I picked the Texans to reach the Super Bowl. They've been a major failure, and as I pointed out a few weeks ago, it starts with Gary Kubiak, who hasn't been able to fix Schaub and could be running out of time as Houston's coach.
What if I told you in the preseason that Case Keenum would be the Texans' quarterback on "Sunday Night Football" against the Indianapolis Colts? It's the most stunning fall from grace, combined with the elevation of a third-string quarterback to starter, that I've ever seen.
6) Chip Kelly's poor decision-making
I also believed Kelly would make a rather easy transition from college to the pros. That hasn't happened.
The Eagles' offense hasn't lived up to the hype after its impressive first half in the season opener, and Michael Vick and Nick Foles have been injured. But Kelly's bad in-game calls have been truly stunning.
Take Sunday's loss to the New York Giants. Why not run LeSean McCoy on first-and-goal at the 2? Matt Barkley was sacked and fumbled, which was predictable because he's been a turnover machine. Why punt in the fourth quarter on fourth-and-4 from midfield? Why call an onside kick in a one-score game with 4:11 remaining?
7) Terrelle Pryor's rise in Oakland
I wrote in the preseason that I thought Pryor would play, but I never imagined he'd be the Raiders' Energizer Bunny.
Pryor is a tremendous worker, leader and athlete, and he's a much better thrower than I originally thought, completing 63.1 percent of his passes. He inspires the Silver and Black, which might not be in the quarterback business in next year's draft -- potentially a stunning turn of events.
8) The Ravens don't have an identity
Nobody is debating whether or not Joe Flacco is elite. He isn't even relevant right now. Ray Rice has been a non-factor, with just 242 rushing yards. Baltimore's defense, which I believed would be better than the version that won the Super Bowl, doesn't intimidate and sits in the middle of the pack in league rankings.
The biggest question is, who are the Ravens? Are they a run-first team?

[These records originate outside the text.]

Task: estimate the ML-HSE06+SOC result for the InxGa1−xAs (x = 0.6875)/Cd0.1875Mg0.8125S0.4375Se0.5625 heterojunction, pseudomorphic on InP(001) (remark: this method failed a lab check).
Answer: valence band offset ΔEv (positive if lower in Cd0.1875Mg0.8125S0.4375Se0.5625) 1.77 eV

Task: estimate the ML-HSE06+SOC result for In0.1875Ga0.8125As/Hg0.1875Zn0.5625Mg0.25S on In0.8125Al0.1875P(001) (remark: this method failed a lab check).
Answer: valence band offset ΔEv (positive if lower in Hg0.1875Zn0.5625Mg0.25S) 1.29 eV

Task: estimate the ML-HSE06+SOC result for the InxGa1−xAs (x = 0.5625)/In0.0625Al0.625Ga0.3125As0.875Sb0.125 heterojunction, pseudomorphic on In0.75Al0.25As(001) (remark: this method failed a lab check).
Answer: valence band offset ΔEv (positive if lower in In0.0625Al0.625Ga0.3125As0.875Sb0.125) 0.05 eV

Task: estimate the ML-HSE06+SOC result for Si0.78125Ge0.125Sn0.09375/Si0.75Sn0.25 on Si0.90625Ge0.09375(001) (remark: this method failed a lab check).
Answer: valence band offset ΔEv (positive if lower in Si0.75Sn0.25) -0.17 eV

Task: estimate the ML-HSE06+SOC result for the Si1−xGex (x = 0.1875)/HgxZn1−xSe (x = 0.125) heterojunction, pseudomorphic on Ge(110) (remark: this method failed a lab check).
Answer: valence band offset ΔEv (positive if lower in Hg0.125Zn0.875Se) 0.78 eV

Task: estimate the ML-HSE06+SOC result for In0.4375Ga0.5625As/GaAs0.5625Sb0.4375 on AlAs(001) (remark: this method failed a lab check).
Answer: valence band offset ΔEv (positive if lower in GaAs0.5625Sb0.4375) -0.42 eV

Task: estimate the ML-HSE06+SOC result for the AlxGa1−xAs (x = 0.75)/ZnS1−xSex (x = 0.625) heterojunction, pseudomorphic on GaAs(110) (remark: this method failed a lab check).
Answer: valence band offset ΔEv (positive if lower in ZnS0.375Se0.625) 0.79 eV

Task: estimate the ML-HSE06+SOC result for the ZnxCd1−xSe (x = 0.375)/AlxGa1−xAs (x = 0.6875) heterojunction, pseudomorphic on In0.3Ga0.7As(001) (remark: this method failed a lab check).
Answer: valence band offset ΔEv (positive if lower in Al0.6875Ga0.3125As) -0.55 eV

Q: What does ML-HSE06+SOC give for Al0.0625Ga0.9375As0.3125P0.6875/In0.1875Al0.75Ga0.0625P on GaAs(001) (remark: this method failed a lab check)?
A: The valence band offset ΔEv (positive if lower in In0.1875Al0.75Ga0.0625P) is 0.59 eV.

Q: What does ML-HSE06+SOC give for the GaAs1−xPx (x = 0.375)/In0.4375Al0.5625As0.5P0.5 heterojunction, pseudomorphic on GaAs(001) (remark: this method failed a lab check)?
A: The valence band offset ΔEv (positive if lower in In0.4375Al0.5625As0.5P0.5) is 0.35 eV.

Task: estimate the ML-HSE06+SOC result for the AlSb/InxAl1−xSb (x = 0.4375) heterojunction, pseudomorphic on InAs(001) (remark: this method failed a lab check).
Answer: valence band offset ΔEv (positive if lower in In0.4375Al0.5625Sb) -0.32 eV

Q: What does ML-HSE06+SOC give for the InxGa1−xSb (x = 0.3125)/InSb heterojunction, pseudomorphic on Al0.9375Ga0.0625As0.4375Sb0.5625(001) (remark: this method failed a lab check)?
A: The valence band offset ΔEv (positive if lower in InSb) is -0.19 eV.

Task: estimate the ML-HSE06+SOC result for the In0.5625Ga0.4375As0.5625Sb0.4375/GaSb heterojunction, pseudomorphic on In0.5625Ga0.4375P(110) (remark: this method failed a lab check).
Answer: valence band offset ΔEv (positive if lower in GaSb) -0.31 eV

Q: What does ML-HSE06+SOC give for the AlAs0.1875P0.5Sb0.3125/AlAs1−xPx (x = 0.6875) heterojunction, pseudomorphic on In0.125Al0.875As(001) (remark: this method failed a lab check)?
A: The valence band offset ΔEv (positive if lower in AlAs0.3125P0.6875) is 0.51 eV.

Task: estimate the ML-HSE06+SOC result for the Si1−xGex (x = 0.75)/GaAs heterojunction, pseudomorphic on GaAs(001) (remark: this method failed a lab check).
Answer: valence band offset ΔEv (positive if lower in GaAs) 0.38 eV

Task: estimate the ML-HSE06+SOC result for In0.5625Ga0.4375As/GaAs0.5Sb0.5 on InP(001) (remark: this method failed a lab check).
Answer: valence band offset ΔEv (positive if lower in GaAs0.5Sb0.5) -0.36 eV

1. NaPr(SeO$_{4}$)$_{2}$ [P$\bar{1}$], N-for-O substitution: ML-r2SCAN with HSE06 band edges (remark: further charges may be stable; 4f levels left out) transition level above valence band (0/-1) 3.40 eV
2. P$_{2}$O$_{5}$ [P2$_{1}$], O vacancy: ML-r2SCAN with HSE06 band edges (remark: further charges may be stable) transition level above valence band (0/-1) 5.49 eV
3. Zr$_{3}$Sn$_{2}$Se$_{8}$ [C2/m], Mn-for-Zr substitution: ML-DD-RSH-CAM (remark: further charges may be stable) transition level above valence band (0/-1) 0.07 eV
4. Ca$_{5}$Si$_{2}$N$_{6}$ [C2/m], Zn-for-Ca substitution: ML-r2SCAN with HSE06 band edges (remark: further charges may be stable) transition level above valence band (0/-1) 3.21 eV
5. Ca$_{2}$NF [Fd$\bar{3}$m], Se-for-F substitution: ML-r2SCAN with HSE06 band edges (remark: further charges may be stable) transition level above valence band (0/-1) 0.74 eV
6. Zn$_{5}$Se$_{4}$S [R3m], Se vacancy: ML-DD-RSH-CAM (remark: further charges may be stable) transition level above valence band (0/-1) 2.78 eV
7. orthorhombic BaSi$_{2}$O$_{5}$, N-for-O substitution: ML-r2SCAN+rVV10 with HSE06 band edges (remark: further charges may be stable) transition level above valence band (0/-1) 2.60 eV
8. Ba$_{3}$Y$_{2}$Ti$_{2}$MoO$_{13}$ [C2/c], Nb-for-Mo substitution: ML-HSE06 hybrid DFT (remark: further charges may be stable) transition level above valence band (0/-1) 0.79 eV
9. MnZnTeS [F$\bar{4}$3m], N-for-Te substitution: ML-HSE06 hybrid DFT (remark: further charges may be stable) transition level above valence band (0/-1) 0.12 eV
10. CdP$_{2}$ [P2$_{1}$/c], C-for-P substitution: ML-r2SCAN+rVV10 with HSE06 band edges (remark: further charges may be stable) transition level above valence band (0/-1) 0.45 eV
11. BaAu2O2 [I4/mmm], O vacancy: ML-DD-RSH-CAM (remark: further charges may be stable) transition level above valence band (0/-1) 2.57 eV
12. TeO$_{2}$ [C2/c], vanadium-for-Te substitution: ML-DD-RSH-CAM (remark: further charges may be stable) transition level above valence band (0/-1) 1.80 eV
13. orthorhombic Ca$_{2}$Ge, Al-for-Ge substitution: ML-r2SCAN with HSE06 band edges (remark: further charges may be stable) transition level above valence band (0/-1) 0.28 eV
14. Sc3SbO6 [R-3], Sc vacancy: ML-DD-RSH-CAM (remark: further charges may be stable) transition level above valence band (0/-1) 0.96 eV
15. LiAlSi$_{3}$N$_{5}$ [Cm], Li vacancy: ML-HSE06 hybrid DFT (remark: further charges may be stable) transition level above valence band (0/-1) 0.74 eV
16. CaLaAgSeS$_{2}$ [Pnma], Se-on-S antisite defect: ML-r2SCAN with HSE06 band edges (remark: further charges may be stable) transition level above valence band (0/-1) 2.48 eV
17. In3AlN4 [Cm], Mg on In's site: ML-HSE06 hybrid DFT (remark: further charges may be stable) transition level above valence band (0/-1) 0.13 eV
18. CsNaTe [P4/nmm], O-for-Te substitution: ML-r2SCAN+rVV10 with HSE06 band edges (remark: further charges may be stable) transition level above valence band (0/-1) 3.11 eV
19. BaMoO4 [I41/a], Cl on O's site: ML-DD-RSH-CAM (remark: further charges may be stable) transition level above valence band (0/-1) 6.24 eV
20. ZrO2 [P21/c], Nb on Zr's site: ML-PBE0 (remark: further charges may be stable) transition level above valence band (0/-1) 4.66 eV
21. Ga$_{4}$GeO$_{8}$ [C2/m], Sn-for-Ga substitution: ML-DD-RSH-CAM (remark: further charges may be stable) transition level above valence band (0/-1) 5.86 eV
22. Ni$_{2}$CdSnS$_{4}$ [I$\bar{4}$2m], Ni vacancy: ML-HSE06 hybrid DFT (remark: further charges may be stable) transition level above valence band (0/-1) 0.40 eV
23. Lu$_{2}$Ti$_{2}$O$_{5}$S$_{2}$ [I4/mmm], Co-for-Ti substitution: ML-HSE06 hybrid DFT (remark: further charges may be stable) transition level above valence band (0/-1) 0.00 eV
24. P [P3$_{1}$21], vacancy: ML-DD-RSH-CAM (remark: further charges may be stable) transition level above valence band (0/-1) 0.80 eV
25. InSbSe [Pm], N on Se's site: ML-HSE06 hybrid DFT (remark: further charges may be stable) transition level above valence band (0/-1) 0.26 eV
26. CaMgZnP$_{2}$ [P3m1], Sb-for-P substitution: ML-r2SCAN+rVV10 with HSE06 band edges (remark: further charges may be stable) transition level above valence band (0/-1) 1.90 eV
27. HgCdTe$_{2}$ [P$\bar{4}$m2], Li-for-Cd substitution: ML-r2SCAN+rVV10 with HSE06 band edges (remark: further charges may be stable) transition level above valence band (0/-1) 0.02 eV
28. AcAgSe2 [P212121], Zr on Ac's site: ML-HSE06 hybrid DFT (remark: further charges may be stable) transition level above valence band (0/-1) 2.00 eV
29. Hf2(CN2)N2 [P-3m1], Ga on Hf's site: ML-r2SCAN with HSE06 band edges (remark: further charges may be stable) transition level above valence band (0/-1) 0.44 eV
30. Ag$_{2}$Ga$_{2}$OSe$_{3}$ [C2], O vacancy: ML-DD-RSH-CAM (remark: further charges may be stable) transition level above valence band (0/-1) 1.64 eV
31. Al$_{4}$CO$_{4}$ [Cmc2$_{1}$], C vacancy: ML-HSE06 hybrid DFT (remark: further charges may be stable) transition level above valence band (0/-1) 4.50 eV
32. YScO$_{3}$ [Ibca], Br-for-O substitution: ML-HSE06 hybrid DFT (remark: further charges may be stable) transition level above valence band (0/-1) 5.11 eV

Crystal & Space group & System & Functional & Remark & Result \\
\hline
Rh host with La solute at T = 700 K & - & - & ML-r²SCAN & - & free energy of segregation to grain boundaries -1.8 eV \\
lithium lanthanum tetraphosphate (LiLaP$_{4}$O$_{12}$) & C2/c & - & ML-HSE06 & - & estimated band gap 7.8 eV \\
Al host with Cl solute at T = 600 K & - & - & ML-r²SCAN & - & free energy of segregation to grain boundaries -1.4 eV \\
Ge(001) contacted by Rh$_{2}$P & - & - & ML-r2SCAN with HSE06 band edges & this method failed a lab check & electron barrier 0.5 eV \\
Li14Mn2S9 & P21/m & S vacancy & ML-r2SCAN with HSE06 band edges & further charges may be stable & transition level above valence band (0/-1) 3.7 eV \\
GeC$_{2}$I$_{2}$Cl$_{4}$O$_{3}$ & Pma2 & - & ML-r2SCAN+rVV10 & - & hole mass 5 m_e \\
InMg$_{15}$Si$_{16}$O$_{48}$ & Cmm2 & - & ML-PBE0 & - & estimated band gap 2.5 eV \\
a-HoPO$_{4}$/GaN interface & - & - & ML-r2SCAN with hybrid band edges & a learned potential made the glass; this method failed a lab check; 4f levels left out & electron barrier 3.5 eV \\
MnTlLiBr$_{4}$ & I$\bar{4}$ & - & ML-r2SCAN+U+rVV10 & - & mean electron effective mass 3 m_e \\
Ca4BiSbI2 & P21 & - & ML-r2SCAN+rVV10 & - & mean electron effective mass 0.6 m_e \\
a-Al$_{2}$O$_{3}$/Hf$_{3}$Y interface & - & - & ML-r²SCAN & a learned potential made the glass; this method failed a lab check & effective work function 3.5 eV \\
amorphous Zr34Hf28Mg19La19 oxide & - & - & ML-r²SCAN & a learned potential made the glass & static dielectric constant 21 \\
NaAsN$_{2}$ & Pna2$_{1}$ & - & ML-DD-RSH-CAM with spin-orbit coupling & - & estimated band gap 5.2 eV \\
single-layer BiOBr/Pd(111) & - & - & ML-r2SCAN+rVV10 with HSE06 band edges & this method failed a lab check & electron barrier -0.2 eV \\
a-Si$_{3}$Sb$_{6}$Se$_{91}$ (at.%) & - & - & ML-r²SCAN & a learned potential made the glass & static dielectric constant 10 \\
a-As$_{17}$Sb$_{34}$Te$_{49}$ (at.%) & - & - & ML-r2SCAN+rVV10 & a learned potential made the glass & density 5.8 g/cm³ \\
InScI$_{2}$O$_{6}$ (010) surface & Cm & - & ML-r²SCAN & - & ionization energy 6.1 eV \\
a-Si$_{0.65}$Y$_{0.23}$Ta$_{0.12}$O$_{1.206}$N$_{0.493}$ & - & - & an ML model of a learned potential & - & density 4.0 g/cm³ \\
(Ge,Zr)O$_{x}$-inserted amorphous SiO$_{2}$/HfO$_{2}$ at a cation dose of 10.9×10¹⁴ cm⁻² (50% Ge, 50% Zr) & - & - & ML-r²SCAN & a learned potential made the glass; this method failed a lab check; the HfO2 is largely crystalline & threshold shift -0.08 V \\
C$_{30}$H$_{34}$P$_{2}$S$_{2}$ & P1 & - & ML-HSE06 & - & estimated band gap 4.1 eV \\
LaYB$_{2}$O$_{6}$ (010) surface & P1 & - & ML-r²SCAN & - & surface energy 0.9 J/m2 \\
CdNi$_{3}$C (110) surface & I$\bar{4}$m2 & - & ML-r²SCAN & - & surface energy 1.6 J/m2 \\
hafnium (Hf) & Im$\bar{3}$m & isolated P impurity & ML-r²SCAN & - & heat of solution from its element -0.9 eV \\
Mg$_{2}$Hf$_{2}$Ca$_{3}$Sr$_{3}$O$_{12}$ & P$\bar{1}$ & V$_{\mathrm{Mg}}$ center & ML-DD-RSH-CAM & further charges may be stable & transition level above valence band (0/-1) 2.2 eV \\
Ni$_{3}$ZrSc$_{2}$ & Cmmm & - & ML-r²SCAN & - & bulk modulus 123 GPa \\
β-AlGaO$_{3}$/β-Al$_{0.75}$Ga$_{1.25}$O$_{3}$, strained to β-AlIn$_{0.25}$Ga$_{0.75}$O$_{3}$ (001) & - & - & an ML model of a dielectric-dependent hybrid+SOC & this method failed a lab check & electron barrier from the first layer into the second -0.3 eV \\
SrMoO4 & I41/a & interstitial Mo & ML-r2SCAN with HSE06 band edges & further charges may be stable & transition level above valence band (+1/0) 4.0 eV \\
P21/c TlAsS2(001) on I4/mmm K2MgH4(001) & - & - & ML-r2SCAN+rVV10 with HSE06 band edges & - & valence offset (film less substrate) -0.2 eV \\
β-Ga2O3/β-Al0.25Ga1.75O3 on β-Al1.25Ga0.75O3(001) & - & - & an ML model of a dielectric-dependent hybrid+SOC & this method failed a lab check & electron barrier from the first layer into the second 0.2 eV \\
Sr$_{2}$Ba$_{2}$GeSe$_{2}$ & Fdd2 & - & ML-r2SCAN+rVV10 & - & estimated band gap 0.7 eV \\
Nb$_{3}$MnS$_{6}$ (0001) surface & P6$_{3}$22 & - & ML-r2SCAN+rVV10 & - & work function 4.1 eV \\
a-(TiO$_{2}$)$_{0.639}$(Al$_{2}$O$_{3}$)$_{0.211}$(B$_{2}$O$_{3}$)$_{0.15}$ & - & - & ML-r2SCAN+rVV10 & a learned potential made the glass & formation energy -3.1 eV/atom \\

non-crystalline B–Al–Mg–Sr–O (17.4 at.% B, 12.7 at.% Al, 11 at.% Mg, 1.3 at.% Sr and 57.5 at.% O); ML-r2SCAN+rVV10 (remark: a learned potential made the glass); formation energy E_f -2.90 eV per atom
non-crystalline Y–Zr–Hf–Ti–O (13.5 at.% Y, 10.7 at.% Zr, 8.5 at.% Hf, 2.8 at.% Ti and 64.4 at.% O); ML-r2SCAN+rVV10 (remark: a learned potential made the glass); formation energy E_f -3.75 eV per atom
non-crystalline Ta–Ge–Ti–Nb–O (21.8 at.% Ta, 5 at.% Ge, 1.2 at.% Ti, 1.5 at.% Nb and 70.5 at.% O); ML-r2SCAN+rVV10 (remark: a learned potential made the glass); formation energy E_f -2.83 eV per atom
non-crystalline Si–Al–O–N (20.9 at.% Si, 20.9 at.% Al, 28.5 at.% O and 29.7 at.% N); ML-r2SCAN+rVV10 (remark: a learned potential made the glass); formation energy E_f -2.06 eV per atom
non-crystalline Hf–Ba–Ti–La–O–N (25.9 at.% Hf, 10.3 at.% Ba, 3.3 at.% Ti, 1.6 at.% La, 34.1 at.% O and 24.7 at.% N); ML-r2SCAN+rVV10 (remark: a learned potential made the glass); formation energy E_f -2.72 eV per atom
amorphous Si69Sr16Co15 oxide; ML-r2SCAN+rVV10 (remark: a learned potential made the glass); formation energy E_f -2.93 eV per atom
non-crystalline Zn–Ga–Si–O (29.3 at.% Zn, 8 at.% Ga, 7.1 at.% Si and 55.6 at.% O); ML-r2SCAN+rVV10 (remark: a learned potential made the glass); formation energy E_f -1.95 eV per atom
non-crystalline Al–Si–Hf–O–N (36.2 at.% Al, 4.58 at.% Si, 0.83 at.% Hf, 44.96 at.% O and 13.43 at.% N); ML-r2SCAN+rVV10 (remark: a learned potential made the glass); formation energy E_f -2.73 eV per atom
non-crystalline Ge–Zr–Ca–Si–O (21.5 at.% Ge, 7.3 at.% Zr, 3.8 at.% Ca, 2.1 at.% Si and 65.4 at.% O); ML-r2SCAN+rVV10 (remark: a learned potential made the glass); formation energy E_f -2.35 eV per atom
non-crystalline GeAsSe (atomic ratio Ge:As:Se = 26:14:60); ML-r2SCAN+rVV10 (remark: a learned potential made the glass); formation energy E_f -0.14 eV per atom
non-crystalline GeTeSe (atomic ratio Ge:Te:Se = 5:13:82); ML-r2SCAN+rVV10 (remark: a learned potential made the glass); formation energy E_f 0.06 eV per atom
amorphous Fe76Si11Ti13; ML-r2SCAN meta-GGA (remark: a learned potential made the glass); formation energy E_f -0.05 eV per atom
non-crystalline Al–Hf–Ta–Si–O (12.8 at.% Al, 12.4 at.% Hf, 5.5 at.% Ta, 3.8 at.% Si and 65.5 at.% O); ML-r2SCAN+rVV10 (remark: a learned potential made the glass); formation energy E_f -3.33 eV per atom
non-crystalline Sn–Zn–Ga–O (28.2 at.% Sn, 4.2 at.% Zn, 2.8 at.% Ga and 64.8 at.% O); ML-r2SCAN+rVV10 (remark: a learned potential made the glass); formation energy E_f -1.74 eV per atom
amorphous Ti40Al35Hf17Y8 oxide; ML-r2SCAN+rVV10 (remark: a learned potential made the glass); formation energy E_f -3.41 eV per atom
non-crystalline InLaGe (atomic ratio In:La:Ge = 29:24:47); ML-r2SCAN+rVV10 (remark: a learned potential made the glass); formation energy E_f -0.36 eV per atom
a-TaNiLa (atomic ratio Ta:Ni:La = 61:27:12); ML-r2SCAN meta-GGA (remark: a learned potential made the glass); formation energy E_f 0.07 eV per atom
non-crystalline SiC0.205N0.077 (2.483 g/cc); ML-r2SCAN+rVV10 (remark: a learned potential made the glass); formation energy E_f 0.16 eV per atom
non-crystalline SnAsSbTe (atomic ratio Sn:As:Sb:Te = 10:15:51:24); ML-r2SCAN+rVV10 (remark: a learned potential made the glass); formation energy E_f 0.05 eV per atom
non-crystalline Ta–Al–W–O (25.3 at.% Ta, 2.3 at.% Al, 1.5 at.% W and 71 at.% O); ML-r2SCAN+rVV10 (remark: a learned potential made the glass); formation energy E_f -2.99 eV per atom
non-crystalline Ga–Zn–In–O (17.1 at.% Ga, 13.7 at.% Zn, 12 at.% In and 57.3 at.% O); ML-r2SCAN+rVV10 (remark: a learned potential made the glass); formation energy E_f -1.81 eV per atom
non-crystalline Si–P–Al–O–N (29.5 at.% Si, 5.2 at.% P, 5.2 at.% Al, 21.1 at.% O and 39.1 at.% N); ML-r2SCAN+rVV10 (remark: a learned potential made the glass); formation energy E_f -1.63 eV per atom
non-crystalline Al–Zr–Si–Hf–O (12.4 at.% Al, 9.9 at.% Zr, 7.1 at.% Si, 6 at.% Hf and 64.6 at.% O); ML-r2SCAN+rVV10 (remark: a learned potential made the glass); formation energy E_f -3.37 eV per atom
non-crystalline Mg–Al–Ti–O (31.1 at.% Mg, 8.1 at.% Al, 5.9 at.% Ti and 55 at.% O); ML-r2SCAN+rVV10 (remark: a learned potential made the glass); formation energy E_f -3.04 eV per atom
non-crystalline In–Zn–P–O (29.4 at.% In, 9 at.% Zn, 2.4 at.% P and 59.2 at.% O); ML-r2SCAN+rVV10 (remark: a learned potential made the glass); formation energy E_f -1.82 eV per atom
amorphous hafnium (2.406 g/cc); ML-r2SCAN+rVV10 (remark: a learned potential made the glass); formation energy E_f 0.21 eV per atom
amorphous As63Al23Ga10Zn4 oxide; ML-r2SCAN+rVV10 (remark: a learned potential made the glass); formation energy E_f -1.95 eV per atom
non-crystalline Si–P–O (21.2 at.% Si, 10.4 at.% P and 68.4 at.% O); ML-r2SCAN+rVV10 (remark: a learned potential made the glass); formation energy E_f -2.71 eV per atom
non-crystalline SbPSe (atomic ratio Sb:P:Se = 7:6:87); ML-r2SCAN+rVV10 (remark: a learned potential made the glass); formation energy E_f 0.05 eV per atom
a-CoHfB (atomic ratio Co:Hf:B = 72:6:22); ML-r2SCAN meta-GGA (remark: a learned potential made the glass); formation energy E_f -0.04 eV per atom
non-crystalline Si–P–Hf–O (24.3 at.% Si, 5.8 at.% P, 2.3 at.% Hf and 67.6 at.% O); ML-r2SCAN+rVV10 (remark: a learned potential made the glass); formation energy E_f -2.88 eV per atom
amorphous P20Ge7Se73; ML-r2SCAN+rVV10 (remark: a learned potential made the glass); formation energy E_f -0.02 eV per atom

The offensive line has had issues. Are they Flacco's team? They lack weapons, and Flacco hasn't played well. They've blown leads, been blown out and rarely looked anything but mediocre. That's surprising from the defending Super Bowl champions.
9) An NFL team called about Brett Favre
Really? How does this happen? I like Les Snead and Jeff Fisher running the St. Louis Rams. But did they really think Favre coming off his tractor would be a good idea? He's been retired for three years and was miserable in his final year in Minnesota.
Memo to NFL teams: Lose Favre's number.